On Tuesday, newly victorious Canadian Prime Minister-elect Justin Trudeau announced that Canada will withdraw its fighter jets and stop carrying out airstrikes in Syria. The announcement was made at Trudeau’s first news conference following his election.
Canada was a member of the United States’ coalition against the Islamic State in Iraq and Syria. Trudeau called President Obama shortly after his election on Tuesday announcing his intentions. Canada still plans to “engage in a responsible way” in the fight against ISIS, but Trudeau is committed to ending the combat mission.
There is not yet a set timeline for withdrawal, but Canada’s disengagement will certainly consist of removing its six CF-18 fighter jets deployed as part of the coalition’s campaign. Also on the ground are 70 special forces troops training Iraqi Kurds in Northern Iraq. Their fate is uncertain, however, as Trudeau has suggested their role could continue.

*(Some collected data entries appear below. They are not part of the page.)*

Calculations on Ta(C2H5)I4 adsorbed on Al-terminated Al3Ta(110) with rev-vdW-DF2 yield a shortest bond from adsorbate Ta to surface Al of 2.80 Å, a shortest bond from adsorbate Ta to surface Ta of 2.86 Å, a shortest bond from adsorbate C to surface Al of 2.07 Å, a shortest bond from adsorbate I to surface Al of 2.66 Å, a Ta-C bond length within the adsorbate of 2.47 Å and a Ta-H bond length within the adsorbate of 2.15 Å.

First-principles data

According to r2SCAN, In1 Pt7 (Fm$\bar{3}$m, No. 225) has a volume of 16 Å³ per atom.
At the GFN1-xTB (tight binding) level, MoRh8 (I4/mmm) shows a volume of 15 Å³ per atom.
At the HSE06+D3(BJ) level, Br4 C1 N2 S3 (Pna2$_{1}$, No. 33) (under 2 GPa pressure) shows a volume of 21 Å³ per atom.
According to PET-OMat-S (machine-learned potential), Co4 Rh1 (I4/m, No. 87) (under 16 GPa pressure) has a volume of 10 Å³ per atom.
At the PBEsol level, Al1 Nb6 Pb1 (Pm$\bar{3}$, No. 200) shows a volume of 18 Å³ per atom.
According to PBEsol, Co8 Mo1 Ti2 W1 (P3m1, No. 156) (under 1.5 GPa pressure) has a volume of 12 Å³ per atom.
At the PBEsol level, Hf7AlN2 (Fm-3m) shows a volume of 17 Å³ per atom.
At the PBEsol level, Be1 Hg2 Mg2 S8 Zn3 (Pm, No. 6) shows a volume of 21 Å³ per atom.
According to rev-vdW-DF2, Re4 Se3 Te5 (Cm, No. 8) has a volume of 23 Å³ per atom.
According to PBEsol, K1 Se2 V1 (P6$_{3}$/mmc, No. 194) has a volume of 21 Å³ per atom.
At the PET-OMat-S (machine-learned potential) level, TiRu4In (F-43m) shows a volume of 16 Å³ per atom.
Measurements on C14H6Br2O2 (P-1) at ambient pressure find a volume of 11.91 Å³/atom (100 K, diffraction). According to r2SCAN+D3(BJ), C$_{14}$H$_{6}$Br$_{2}$O$_{2}$ (P$\bar{1}$, No. 2) (under 2 GPa pressure) has a volume of 10 Å³ per atom.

In an Ottawa speech, Trudeau addressed his vision for Canada’s shifting foreign policy. He seeks to continue cooperation with the U.S. on trade and climate change while steering away from some of America’s military ventures that Canada often joined under outgoing prime minister Stephen Harper.
“I want to say this to this country’s friends around the world: Many of you have worried that Canada has lost its compassionate and constructive voice in the world over the past 10 years. Well, I have a simple message for you on behalf of 35 million Canadians. We’re back,” he said.